# Exercise aim
Using the text on condo conversions below, please explain in one to three sentences why House Bill 2014 and Senate Bill 5031 extend tenants' notice of a pending conversion from 90 to 120 days.

# Excerpt provided
Issue: The wave of converting rental units into condominiums may create first-time home ownership opportunities for middle-income, first-time homebuyers, but it’s reducing our rental housing stock and undermining our community’s efforts to provide enough affordable housing to end homelessness.
Background: State law bars cities from requiring relocation assistance of more than $500 for people displaced when their apartments are converted to condominiums. That amount is well below the actual cost of moving that tenants face when they are displaced. At minimum, with first and last months’ rent, damage and other deposits, plus the costs of finding and moving to another unit, it’s not uncommon for displaced tenants to pay out of pocket costs exceeding $2,500. This cost is crippling to low-income residents and retirees and may actually force a household into poverty or even homelessness.
According to data released by Dupree+Scott and Seattle officials, Seattle and King County have had so many conversions, the number exceeds new rental units being built. In other words, since 2005 we’ve seen a net decline in our rental housing stock, despite near record levels of new construction. In 2006, more than 2,300 rental units were converted to condos, up from 430 in ’04. That is a staggeringly high number, given already low vacancy rates and high rents throughout the region.
Our efforts to end homelessness are undermined when we lose rental units. Senior citizens are especially hard hit. Cities experiencing this must have the ability to mitigate the difficulty created for tenants, and to regulate how many conversions can be absorbed in their city at any one time.
House Bill 2014 and Senate Bill 5031 give cities a “local option” to require developers undertaking conversion to share more of the moving expenses and thus mitigate this enormous hardship. The bills also extend the notice that tenants receive of a pending conversion from 90 to 120 days. In cities around the region with very low vacancy rates and a near total absence of low-income units, senior citizens, low-income, and working people need the additional time in which to find a comparable unit that is close to work, in a neighborhood of their choice, the proper size, and most of all, “affordable.”
Perhaps most importantly, HB 2014 and the substitute version of SB 5031 give cities back the option to restrict the total number of conversions occurring each year. This has worked in other cities, and was used in Seattle the last time we saw a dramatic increase in conversions. The City of San Francisco, for example, allows only 200 units to be converted each year. And in Seattle in 1979, our city implemented an 18-month moratorium. Now, however, our state law ties Seattle’s hands.
Action: Contact your legislators and ask them to support House Bill 2014 and substitute Senate Bill 5031, giving cities the ability to control condo conversions. You can use the legislative hotline at 1-800-562-6000, or visit www.realchangenews.org and click “Take Action” to send an email to your legislators.

# Data excerpts

When BaTaNO2 (P4mm) is calculated with DFT (r2SCAN), the maximum zone-centre phonon frequency ω_max of the modelled cell is 922.8 cm⁻¹.
We ran DFT-PBEsol on Cs2AgTlCl4F2 (I4/mmm) and found that its maximum zone-centre phonon frequency ω_max of the modelled cell is 355.4 cm⁻¹.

{"formula": "Hf₃InN₄", "sg": "Pm3̄m, #221", "xc": "PBEsol", "density [g/cm³]": 12.46, "mean distance to the nearest neighbour [Å]": 2.274, "lattice constant a [Å]": 4.549, "mean distance from the In site to its 6 nearest neighbours [Å]": 2.274}
{"formula": "titanium disulphide", "sg": "I4̄2d, #122", "xc": "PBEsol", "density [g/cm³]": 2.574, "mean distance to the nearest neighbour [Å]": 2.260, "lattice constant a [Å]": 5.387, "lattice constant c [Å]": 9.956, "mean distance from the Ti site to its 4 nearest neighbours [Å]": 2.260, "expt.": "TiS2 (C6, P-3m1): density 3.27 g/cm³"}
{"formula": "TiTa₅C₆", "sg": "P3̄m1, #164", "xc": "r2SCAN", "density [g/cm³]": 12.94, "mean distance to the nearest neighbour [Å]": 2.218, "lattice constant a [Å]": 3.143, "lattice constant c [Å]": 15.37, "mean distance from the Ti site to its 6 nearest neighbours [Å]": 2.203}
{"formula": "Sn4C3Ge", "sg": "P3m1", "xc": "rev-vdW-DF2", "density [g/cm³]": 6.377, "mean distance to the nearest neighbour [Å]": 2.263, "lattice constant a [Å]": 3.702, "lattice constant c [Å]": 12.81, "mean distance from the Sn site to its first shell of neighbours [Å]": 2.238}
{"formula": "rock-salt aluminium nitride", "xc": "r2SCAN", "density [g/cm³]": 4.114, "mean distance to the nearest neighbour [Å]": 2.022, "lattice constant a [Å]": 4.045, "shortest distance from Al to another atom [Å]": 2.022, "expt.": "a = 4.043 Å (rock salt (B1)); AlN (P63mc): density 3.255 g/cm³"}
{"formula": "CaPbPI", "sg": "Pmm2, #25", "xc": "PBE", "density [g/cm³]": 3.996, "mean distance to the nearest neighbour [Å]": 2.824, "lattice constant a [Å]": 4.246, "lattice constant b [Å]": 4.736, "lattice constant c [Å]": 8.372, "mean distance from the Ca site to its 4 nearest neighbours [Å]": 2.930}
{"formula": "Al₃PAsSb", "sg": "P3m1, #156", "xc": "PBEsol", "density [g/cm³]": 3.551, "mean distance to the nearest neighbour [Å]": 2.454, "lattice constant a [Å]": 4.076, "lattice constant c [Å]": 10.03, "mean distance from the Al site to its 4 nearest neighbours [Å]": 2.503}
{"formula": "ZrWC", "sg": "Fmmm, #69", "xc": "PBEsol", "density [g/cm³]": 12.27, "mean distance to the nearest neighbour [Å]": 2.399}
{"formula": "ordered Sn₀.₂₅Si₀.₇₅O₂", "sg": "R3m, #160", "xc": "PBEsol", "density [g/cm³]": 2.343, "mean distance to the nearest neighbour [Å]": 1.634, "lattice constant a [Å]": 5.440}
{"formula": "Ta2NbP3", "sg": "P-62m", "xc": "r2SCAN", "density [g/cm³]": 8.476, "mean distance to the nearest neighbour [Å]": 2.431, "lattice constant a [Å]": 6.188, "lattice constant c [Å]": 3.236, "mean distance from the P site to its 5 nearest neighbours [Å]": 2.487}
{"formula": "La₂MnVO₆", "sg": "P4/mmm, #123", "xc": "PBE", "density [g/cm³]": 6.708, "mean distance to the nearest neighbour [Å]": 2.102, "lattice constant a [Å]": 3.880, "lattice constant c [Å]": 7.887, "mean distance from the Mn site to its 6 nearest neighbours [Å]": 1.947}
{"formula": "vacancy-ordered double perovskite cesium chlorostannate", "case": "+2% (001) biaxial strain", "xc": "PBE", "density [g/cm³]": 3.141, "mean distance to the nearest neighbour [Å]": 2.773, "shortest distance from Cs to its first shell of neighbours [Å]": 3.807, "longest distance from Cs to its first shell of neighbours [Å]": 3.875, "strain normal to the (001) plane [%]": -1.874}
{"formula": "germanium(II) telluride", "sg": "Pnma, #62", "xc": "PBE", "density [g/cm³]": 5.725, "mean distance to the nearest neighbour [Å]": 2.841, "lattice constant a [Å]": 7.683, "lattice constant b [Å]": 4.161, "lattice constant c [Å]": 7.268, "mean distance from the Ge site to its 8 nearest neighbours [Å]": 3.281, "expt.": "GeTe (rhombohedral, R3m): density 6.19 g/cm³"}
{"formula": "B2 ruthenium monosilicide", "xc": "PBE", "density [g/cm³]": 8.472, "mean distance to the nearest neighbour [Å]": 2.543, "lattice constant a [Å]": 2.936, "shortest distance from Ru to another atom [Å]": 2.543, "expt.": "density 8.5 g/cm³ (β, B2), a = 2.9 Å (α, CsCl type)"}
{"formula": "CaCu₂O₂", "sg": "I4₁/amd, #141", "xc": "PBE", "density [g/cm³]": 4.848, "mean distance to the nearest neighbour [Å]": 1.945, "lattice constant a [Å]": 5.351, "lattice constant c [Å]": 9.530, "mean distance from the Ca site to its 6 nearest neighbours [Å]": 2.545}
{"formula": "manganese silicide", "sg": "P6₃/mmc, #194", "case": "initial structure: NiAs type", "xc": "PBEsol", "density [g/cm³]": 6.093, "mean distance to the nearest neighbour [Å]": 2.363, "lattice constant a [Å]": 2.720, "lattice constant c [Å]": 7.064, "shortest distance from Mn to another atom [Å]": 2.363, "expt.": "MnSi (cubic, P213): density 5.9 g/cm³"}
{"formula": "Ge₂ZrSiO₆", "sg": "P4/mmm, #123", "xc": "PBE", "density [g/cm³]": 4.988, "mean distance to the nearest neighbour [Å]": 2.011, "lattice constant a [Å]": 3.991, "lattice constant c [Å]": 7.536, "mean distance from the Si site to its 6 nearest neighbours [Å]": 1.882}
{"formula": "ZrHf3O8", "sg": "Pmm2", "xc": "PBEsol", "density [g/cm³]": 5.090, "mean distance to the nearest neighbour [Å]": 1.977, "lattice constant a [Å]": 3.977, "lattice constant b [Å]": 6.435, "lattice constant c [Å]": 9.622, "mean distance from the Hf site to its 5 nearest neighbours [Å]": 2.017}
{"formula": "ordered Sn₀.₅Si₀.₅O₂", "sg": "F4̄3m, #216", "xc": "r2SCAN", "density [g/cm³]": 2.620, "mean distance to the nearest neighbour [Å]": 1.658, "lattice constant a [Å]": 8.115, "mean distance from the Sn site to its 4 nearest neighbours [Å]": 1.905}
{"formula": "ordered In₀.₂₅Ga₀.₇₅Sb", "sg": "R3m, #160", "xc": "PBE", "density [g/cm³]": 5.321, "mean distance to the nearest neighbour [Å]": 2.710, "lattice constant a [Å]": 4.475, "lattice constant c [Å]": 43.78, "mean distance from the Ga site to its 4 nearest neighbours [Å]": 2.715}
{"formula": "PtCdPb", "sg": "P4̄3m, #215", "xc": "PBE", "density [g/cm³]": 11.70, "mean distance to the nearest neighbour [Å]": 2.862, "lattice constant a [Å]": 6.637}
{"formula": "ordered Cd₀.₈₇₅Hg₀.₁₂₅Se", "sg": "Cm, #8", "xc": "PBEsol", "density [g/cm³]": 5.927, "mean distance to the nearest neighbour [Å]": 2.638, "lattice constant a [Å]": 14.09, "lattice constant b [Å]": 8.625, "lattice constant c [Å]": 7.469, "β of the conventional cell [°]": 90.00}
{"formula": "LaLu₂ScO₆", "sg": "P3m1, #156", "xc": "PBE", "density [g/cm³]": 7.848, "mean distance to the nearest neighbour [Å]": 2.228, "lattice constant a [Å]": 3.637, "lattice constant c [Å]": 11.63, "mean distance from the Lu site to its first shell of neighbours [Å]": 2.264}
{"formula": "Pd₃In", "sg": "Pm3̄m, #221", "xc": "PBEsol", "density [g/cm³]": 11.52, "mean distance to the nearest neighbour [Å]": 2.807, "lattice constant a [Å]": 3.970, "shortest distance from Pd to another atom [Å]": 2.807}
{"formula": "CdHgZnTe₃", "sg": "Cm, #8", "xc": "r2SCAN", "density [g/cm³]": 6.394, "mean distance to the nearest neighbour [Å]": 2.713, "lattice constant a [Å]": 15.03, "lattice constant b [Å]": 4.523, "lattice constant c [Å]": 6.432, "β of the conventional cell [°]": 115.3}
{"formula": "CaF2-type nickel disilicide", "case": "-2.4% (110) biaxial strain", "xc": "LDA", "density [g/cm³]": 5.095, "mean distance to the nearest neighbour [Å]": 2.279, "shortest distance from Si to its first shell of neighbours [Å]": 2.279, "longest distance from Si to its first shell of neighbours [Å]": 2.323, "expt.": "unstrained NiSi2 (cubic, Fm-3m): density 4.89 g/cm³"}
{"formula": "HfGeSi", "sg": "Fdd2, #43", "xc": "PBE", "density [g/cm³]": 9.059, "mean distance to the nearest neighbour [Å]": 2.686, "lattice constant a [Å]": 5.154, "lattice constant b [Å]": 9.053, "lattice constant c [Å]": 8.775, "mean distance from the Hf site to its 10 nearest neighbours [Å]": 2.861}
{"formula": "ditantalum pentoxide", "sg": "Cmmm, #65", "xc": "PBEsol", "density [g/cm³]": 7.613, "mean distance to the nearest neighbour [Å]": 1.933, "lattice constant a [Å]": 3.839, "lattice constant b [Å]": 13.01, "lattice constant c [Å]": 3.860, "shortest distance from Ta to another atom [Å]": 1.900, "expt.": "Ta2O5 (rhombic): density 8.2 g/cm³"}
{"formula": "GeReS₂Se₂", "sg": "P3m1, #156", "xc": "rev-vdW-DF2", "density [g/cm³]": 6.561, "mean distance to the nearest neighbour [Å]": 2.464, "lattice constant a [Å]": 3.476, "lattice constant c [Å]": 11.63, "mean distance from the Ge site to its 6 nearest neighbours [Å]": 2.489}
{"formula": "Hf₂Pd", "sg": "I4/mmm, #139", "xc": "r2SCAN", "density [g/cm³]": 13.31, "mean distance to the nearest neighbour [Å]": 2.874, "lattice constant a [Å]": 3.275, "lattice constant c [Å]": 10.78, "mean distance from the Pd site to its 12 nearest neighbours [Å]": 3.008, "expt.": "a = 3.251, c = 11.061 Å (C11b)"}
{"formula": "NbMoIrAg", "sg": "Pmm2, #25", "xc": "LDA", "density [g/cm³]": 13.27, "mean distance to the nearest neighbour [Å]": 2.764, "lattice constant a [Å]": 2.767, "lattice constant b [Å]": 4.500, "lattice constant c [Å]": 4.912, "mean distance from the Nb site to its 12 nearest neighbours [Å]": 2.789}
{"formula": "CuSn₂", "sg": "I4/mmm, #139", "xc": "PBEsol", "density [g/cm³]": 7.978, "mean distance to the nearest neighbour [Å]": 2.837, "lattice constant a [Å]": 3.156, "lattice constant c [Å]": 12.57, "mean distance from the Cu site to its 12 nearest neighbours [Å]": 2.944}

# Your solution
Cities around the region have very low vacancy rates and almost no low-income units. Senior citizens, low-income people and working people therefore need more time to find a comparable unit. That unit should be close to work, in a neighborhood of their choice, the proper size and, above all, affordable.